*Supplied text*.
..........

All the big name national car rental companies can be found here.  You can rent at the airport, and several Strip hotels have car rental locations as well.  Airport rental fees can be steep and the counter service agents there are often aggressive at trying to get you to buy insurance coverage or upgrades. Know ahead of time what types of rental car liability (collision damage, loss of use, etc.) your credit card covers.

Tip: Memorize the license plate on your rental car.  Even better, use your digital camera (or cell phone camera) to snap a picture of the car, including the license plate.  If you self-park, take a photo indicating where it’s located in the garage.  Why? So you don’t go crazy trying to find it when you’ve forgotten what it looks like or where you parked it!

Parking lot


Some people may not consider a taxi very private, but aside from the driver, you don’t have to share the space with anyone else, so for our purposes, it’s categorized under “private”.

..........

*Task requirements*.
Use the rental car and taxi text to answer these:
1. Besides the airport, where can car rental locations be found?
2. What should a picture of the rental car include?
3. Under what category is a taxi placed?

..........

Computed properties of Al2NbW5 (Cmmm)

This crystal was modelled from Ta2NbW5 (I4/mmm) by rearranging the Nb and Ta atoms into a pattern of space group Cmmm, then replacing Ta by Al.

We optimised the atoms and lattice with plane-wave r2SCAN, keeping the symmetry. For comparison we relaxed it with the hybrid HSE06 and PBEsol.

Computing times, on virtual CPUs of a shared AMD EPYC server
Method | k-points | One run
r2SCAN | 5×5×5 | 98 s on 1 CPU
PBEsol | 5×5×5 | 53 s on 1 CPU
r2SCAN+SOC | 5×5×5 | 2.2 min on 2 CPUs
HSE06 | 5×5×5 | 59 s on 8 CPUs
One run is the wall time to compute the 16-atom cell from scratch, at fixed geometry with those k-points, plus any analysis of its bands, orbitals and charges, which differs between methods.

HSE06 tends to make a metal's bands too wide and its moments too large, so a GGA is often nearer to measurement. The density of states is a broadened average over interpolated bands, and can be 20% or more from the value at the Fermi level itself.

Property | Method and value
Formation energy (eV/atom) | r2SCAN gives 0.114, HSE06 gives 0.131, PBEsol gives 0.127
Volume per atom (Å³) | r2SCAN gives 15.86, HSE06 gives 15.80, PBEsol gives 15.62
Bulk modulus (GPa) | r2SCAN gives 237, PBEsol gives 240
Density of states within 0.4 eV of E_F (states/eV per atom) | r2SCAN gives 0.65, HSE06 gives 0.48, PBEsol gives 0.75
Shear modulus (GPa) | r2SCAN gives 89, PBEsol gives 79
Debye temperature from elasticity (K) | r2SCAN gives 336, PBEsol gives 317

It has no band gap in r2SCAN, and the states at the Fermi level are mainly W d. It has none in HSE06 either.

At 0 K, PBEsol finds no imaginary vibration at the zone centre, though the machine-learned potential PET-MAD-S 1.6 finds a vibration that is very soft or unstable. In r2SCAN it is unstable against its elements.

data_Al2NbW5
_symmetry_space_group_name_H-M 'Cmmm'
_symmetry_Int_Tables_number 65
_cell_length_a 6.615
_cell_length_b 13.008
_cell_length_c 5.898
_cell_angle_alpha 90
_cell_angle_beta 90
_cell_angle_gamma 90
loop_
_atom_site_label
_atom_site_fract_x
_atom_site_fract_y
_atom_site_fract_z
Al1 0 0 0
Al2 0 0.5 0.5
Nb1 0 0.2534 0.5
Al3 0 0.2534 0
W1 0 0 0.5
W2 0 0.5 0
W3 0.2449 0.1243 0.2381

..........

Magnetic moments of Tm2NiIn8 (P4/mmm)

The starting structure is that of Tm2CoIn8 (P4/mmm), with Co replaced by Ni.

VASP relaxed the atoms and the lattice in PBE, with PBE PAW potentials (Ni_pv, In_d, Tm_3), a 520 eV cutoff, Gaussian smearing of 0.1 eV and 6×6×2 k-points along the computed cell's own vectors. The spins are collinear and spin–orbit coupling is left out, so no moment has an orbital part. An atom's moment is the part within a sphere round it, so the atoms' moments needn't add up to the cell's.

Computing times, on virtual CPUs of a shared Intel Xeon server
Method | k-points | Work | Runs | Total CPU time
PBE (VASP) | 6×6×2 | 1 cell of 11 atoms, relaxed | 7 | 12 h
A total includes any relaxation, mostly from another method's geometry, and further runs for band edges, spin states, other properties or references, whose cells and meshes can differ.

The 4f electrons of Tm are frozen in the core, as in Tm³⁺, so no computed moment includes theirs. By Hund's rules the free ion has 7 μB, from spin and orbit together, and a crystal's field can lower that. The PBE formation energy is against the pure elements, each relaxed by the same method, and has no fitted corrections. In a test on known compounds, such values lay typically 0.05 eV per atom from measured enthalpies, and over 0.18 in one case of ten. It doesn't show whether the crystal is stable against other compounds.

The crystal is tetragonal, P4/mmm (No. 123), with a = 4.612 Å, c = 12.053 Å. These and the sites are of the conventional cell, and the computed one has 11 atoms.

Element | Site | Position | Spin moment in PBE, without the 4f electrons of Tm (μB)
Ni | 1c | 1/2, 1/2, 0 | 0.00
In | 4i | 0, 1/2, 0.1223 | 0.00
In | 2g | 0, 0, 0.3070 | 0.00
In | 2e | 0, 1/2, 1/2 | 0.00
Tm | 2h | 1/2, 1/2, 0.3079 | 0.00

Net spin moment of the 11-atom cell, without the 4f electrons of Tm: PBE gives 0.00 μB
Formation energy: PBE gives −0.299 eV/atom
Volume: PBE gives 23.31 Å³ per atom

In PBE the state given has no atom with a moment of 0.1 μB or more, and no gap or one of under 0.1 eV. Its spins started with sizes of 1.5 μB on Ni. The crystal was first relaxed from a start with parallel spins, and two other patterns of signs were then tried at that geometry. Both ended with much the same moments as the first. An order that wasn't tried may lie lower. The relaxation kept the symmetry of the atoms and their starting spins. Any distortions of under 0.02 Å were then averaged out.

..........

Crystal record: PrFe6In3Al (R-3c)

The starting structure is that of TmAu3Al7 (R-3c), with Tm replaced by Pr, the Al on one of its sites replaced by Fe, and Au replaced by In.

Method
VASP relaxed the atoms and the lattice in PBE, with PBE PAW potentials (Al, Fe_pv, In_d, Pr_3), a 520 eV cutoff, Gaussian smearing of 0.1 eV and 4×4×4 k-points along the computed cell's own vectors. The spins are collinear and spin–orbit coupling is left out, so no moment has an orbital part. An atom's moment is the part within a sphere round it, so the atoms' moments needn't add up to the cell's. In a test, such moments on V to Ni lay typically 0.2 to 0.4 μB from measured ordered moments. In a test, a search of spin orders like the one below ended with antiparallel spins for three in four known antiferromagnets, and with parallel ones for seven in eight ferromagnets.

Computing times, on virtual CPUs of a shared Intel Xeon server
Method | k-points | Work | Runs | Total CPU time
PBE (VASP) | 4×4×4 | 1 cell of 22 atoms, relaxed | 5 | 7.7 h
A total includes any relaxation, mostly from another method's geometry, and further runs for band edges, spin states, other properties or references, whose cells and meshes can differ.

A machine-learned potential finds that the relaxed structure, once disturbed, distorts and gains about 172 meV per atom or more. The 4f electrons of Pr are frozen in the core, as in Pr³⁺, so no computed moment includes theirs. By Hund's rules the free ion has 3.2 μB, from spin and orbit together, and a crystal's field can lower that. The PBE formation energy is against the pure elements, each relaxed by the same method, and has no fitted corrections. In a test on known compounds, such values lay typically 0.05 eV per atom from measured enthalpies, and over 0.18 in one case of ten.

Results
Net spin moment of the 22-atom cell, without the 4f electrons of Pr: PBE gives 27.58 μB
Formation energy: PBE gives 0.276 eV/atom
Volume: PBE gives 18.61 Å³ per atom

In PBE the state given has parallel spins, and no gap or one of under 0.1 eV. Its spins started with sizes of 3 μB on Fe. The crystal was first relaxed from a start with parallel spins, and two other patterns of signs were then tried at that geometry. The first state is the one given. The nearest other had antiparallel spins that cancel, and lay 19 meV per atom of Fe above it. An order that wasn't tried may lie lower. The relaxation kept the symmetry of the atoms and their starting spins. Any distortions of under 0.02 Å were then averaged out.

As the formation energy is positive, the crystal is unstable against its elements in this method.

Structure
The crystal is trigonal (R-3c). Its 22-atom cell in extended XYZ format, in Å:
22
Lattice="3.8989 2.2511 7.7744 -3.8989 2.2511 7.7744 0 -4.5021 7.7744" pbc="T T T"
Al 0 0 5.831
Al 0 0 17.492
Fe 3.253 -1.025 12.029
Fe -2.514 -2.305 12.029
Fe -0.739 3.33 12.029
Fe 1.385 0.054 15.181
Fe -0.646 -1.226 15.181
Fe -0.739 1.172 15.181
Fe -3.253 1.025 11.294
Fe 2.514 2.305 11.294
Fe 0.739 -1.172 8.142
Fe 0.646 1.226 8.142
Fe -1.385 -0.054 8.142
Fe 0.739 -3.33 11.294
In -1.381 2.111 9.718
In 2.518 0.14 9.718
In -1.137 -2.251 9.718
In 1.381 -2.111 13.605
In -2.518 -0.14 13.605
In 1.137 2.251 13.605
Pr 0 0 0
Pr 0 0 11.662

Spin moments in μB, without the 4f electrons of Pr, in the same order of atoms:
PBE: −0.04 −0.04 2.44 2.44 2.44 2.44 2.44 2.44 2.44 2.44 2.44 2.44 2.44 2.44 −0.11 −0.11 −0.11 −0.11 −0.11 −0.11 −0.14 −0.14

..........

*Expected answer*.
1. At several Strip hotels.
2. The license plate.
3. "Private".